To call it “meta” would be an understatement. The entire concept of the game is that it cannot be played because someone else is already playing it. The player must assume the position of developer, rushing around the background of a large studio and ensuring the the other player is getting the most out of their experience.
The first hiccup comes immediately upon launching the game. Instead of the typical options of low, medium or high resolution, the player will select between “cardboard,” “copper,” “gold” and “emerald.” Once the game begins to load, the onscreen-hints will fail to appear, and the player will be transported to a waiting room, where their journey begins. Though the game-within-the-game itself sounds outrageously over-the-top and fun, the behind-the-scenes world itself is far more entertaining.
In a style similar to “The Stanley Parable,” the player will traverse in an office-like setting accompanied by a British narrator, voiced by comedian Simon Amstell. His instructions can be ignored, much to his chagrin, but the outcome of the game is the same, regardless of how the player plays it. Despite the seemingly limitless nature of the game, there are surprisingly few opportunities for exploration. There are several doors labeled with intriguing titles, and various flips and switches imply that there is a lot more happening behind the scenes than the player is granted access to.

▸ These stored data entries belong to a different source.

First-principles data

InP (001) (2x4 mixed-dimer reconstruction, otherwise clean), reaction C2H5* → C2H5(g) (desorption of a radical) at a surface In atom, next to an unterminated P atom, 2.77 nm² supercell by HSE06-D3(BJ)//r2SCAN+rVV10 (remark: not checked against measurements) -> desorption reaction energy 0.96 eV
InGaZnO4 (P2/m), Li on Zn's site next to N on O's site, Ga and Zn ordered in rows, charge -1, spin 1/2, on the O site with 2 Ga and 2 Zn at a mean 2.03 Å, about Cs symmetry, nucleus: Zn with 1 N at 1.96 Å and 3 O at 1.98 to 2.05 Å, 1.96 Å from the atom with the most spin by r2SCAN on HSE06 geometries (remark: the isotropic part lacks core polarization) -> a_iso(⁶⁷Zn) -29.8 MHz, ⁶⁷Zn anisotropic hyperfine constant b (A∥ = a + 2b) -1.56 MHz
splitting of surface-bound C2H2 into 2 surface-bound CH fragments on rhodium(111) with a pre-existing oxygen coverage of 11.9 atoms per nm², cell cross-section 1.01 nm^2 by rev-vdW-DF2 (remark: the layer rearranges into a higher form than its reference, and a lower one may exist) -> stretched C–C distance of the dissociating bond in the transition state 1.87 Å, magnitude of the TS imaginary frequency with the slab atoms held fixed 580 cm^-1, net atomic Bader charges summed over the adsorbate in the transition state -0.30 e, zero-point vibrational energy correction to the forward reaction barrier -0.08 eV
amorphous Al2O3 with 7.2 OH/nm², isopropoxodimethylaluminium adsorbed on a full inhibitor layer of (dimethylamino)trimethylsilane (bound by SiMe3(NMe2) + H* → SiC3H9* + C2H7N; 2.7 per nm²), simulation cell cross-section 1.11 nm² by transition-state theory on optB88-vdW//r2SCAN+rVV10 (remark: not checked against measurements; one patch of a glass that a learned potential made; the slab has a lower form; with estimated vibrations) -> activation energy for molecular desorption from the Arrhenius equation at 250 °C 1.30 eV, decadic logarithm of the molecular desorption rate constant in s⁻¹ at 150 °C 7.7, decadic logarithm of the molecular desorption rate constant in s⁻¹ at 250 °C 10.6, decadic logarithm of the molecular desorption rate constant in s⁻¹ at 350 °C 12.6
CH3C(C)C(CH2)CH3 + O → CH3C(CH2)C(C)CH2 + OH reaction with all species adsorbed on Ru(10-15) by rev-vdW-DF2 (remark: this method missed its lab check) -> activation energy relative to the separately adsorbed reactants 1.34 eV
Ru(0001), with a full layer of H in fcc hollows versus amorphous SiO2 with 4.1 OH per nm², initial uptake of MoCl5 with no inhibitor, precursor at 10 Pa by transition-state theory on rev-vdW-DF2//r2SCAN+rVV10 (no better than guessing on published processes) (remark: this method missed its lab check on sticking probabilities; first steps on ideal surfaces, not a film's selectivity; one patch of a glass that a learned potential made; the limits are for a further step that takes 1 s or no time; the slab has a lower form; this approach missed its lab check on selectivity; uptake on SiO2 may be too low) -> lower limit of log10 of the uptake rate on H-covered Ru over that on SiO2 (250 °C) -9.4, lower limit of log10 of the uptake rate on H-covered Ru over that on SiO2 (400 °C) -10.0, lower limit of log10 of the uptake rate on H-covered Ru over that on SiO2 (550 °C) -10.4, upper limit of log10 of the uptake rate on H-covered Ru over that on SiO2 (250 °C) -2.0, upper limit of log10 of the uptake rate on H-covered Ru over that on SiO2 (400 °C) -1.7, upper limit of log10 of the uptake rate on H-covered Ru over that on SiO2 (550 °C) -1.5
gaseous Ru(OMe)2, name: dimethoxoruthenium by ωB97X-D3(BJ) -> ZPE correction 2.238 eV
NiAl(110) + 8.7 Br/nm² (adsorbed on the bare surface), 0.92 nm^2 surface supercell by r2SCAN+rVV10 -> mean Bader charge (added Br bonded to 2 Al and 1 Ni) -0.67 e, mean Br-Ni bond length (added Br bonded to 2 Al and 1 Ni) 2.451 Å, mean Br-Al bond length (added Br bonded to 2 Al and 1 Ni) 2.639 Å
gaseous Ir(OMe)3⁺, doublet, cation of: trimethoxoiridium by ωB97X-D3(BJ) -> ZPE correction 3.443 eV
amorphous In-Ga-Zn oxide (In:Ga:Zn = 5:1:6), In atom (bonded to 6 O; 2.62 Å from the defect) at interstitial H (charge -1; as H on metal; nearest metals Zn at 1.7 Å, In at 2.0 Å, In at 2.6 Å, Zn at 3.0 Å and Ga at 3.1 Å) by r²SCAN (remark: such values missed their lab check, which had only other elements; a learned potential made the glass; usually not the lowest form at this charge) -> ¹¹⁵In NMR quadrupolar coupling parameter C_Q 184 MHz, asymmetry parameter η of the electric field gradient tensor 0.63
TiSi (Pnma, No. 62), O trapped at a vacancy of Ti, oxygen with 1 Si and 2 Ti in its coordination shell by r²SCAN -> Bader charge on O -1.46 e, Bader atomic volume of oxygen 11.4 Å3
amorphous In-Ga-Zn oxide (In:Ga:Zn = 1:4:1), Ga atom (with a share of the trapped electrons; neighbours O at 1.85, 1.88 and 2.08 Å; nearest metal In at 2.65 Å; 3.49 Å from the defect) at interstitial H (charge -1; as a hydroxyl; nearest metals Ga at 2.4 Å, In at 2.4 Å, Ga at 2.6 Å, Ga at 2.7 Å and Ga at 3.3 Å) by r²SCAN (remark: a learned potential made the glass; metals trap two of the electrons, and in HSE06 such forms are almost never as stable as charge +1; includes a lasting rearrangement of the glass) -> increase in s-electron count within the atomic sphere relative to the same atom without the defect 0.13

This does not stop the game from being entertaining. Different actions will result in different reactions from the narrator, and different items will be available on subsequent play-throughs that offer further insight into the nature of the game. If nothing else, it offers enough entertainment to occupy an entire evening. Additional voice-acting from Justin Roiland of “Rick and Morty” adds a whole other level of comedy into the mix that can easily be overlooked in initial play-throughs, if the player is not careful.
The paradox of turning the consumer of a product into one of the producers seems to fit a video game setting appropriately, and the story takes advantage of this. As the player scampers around the backstage setting of the game, resignation notices and picket fences demanding higher compensation can be found. Perhaps as a gesture towards unfair labor practices in the indie gaming industry, or perhaps in the game development industry as a whole, “Dr. Langeskov” certainly pulls no punches, offering a hilarious examination on the necessity of workers and offering interesting satire on video games.
In terms of the games mechanics, everything is very smooth. The controls are easy and the graphics are great, regardless of what resolution the player selects in the beginning. The voice acting is very entertaining, and the writing is witty and clever. The length of the game may be the only issue, but the abruptness of the ending adds another level of humor that makes it appropriate. “Dr. Langeskov” is free on Steam and is well-worth checking out.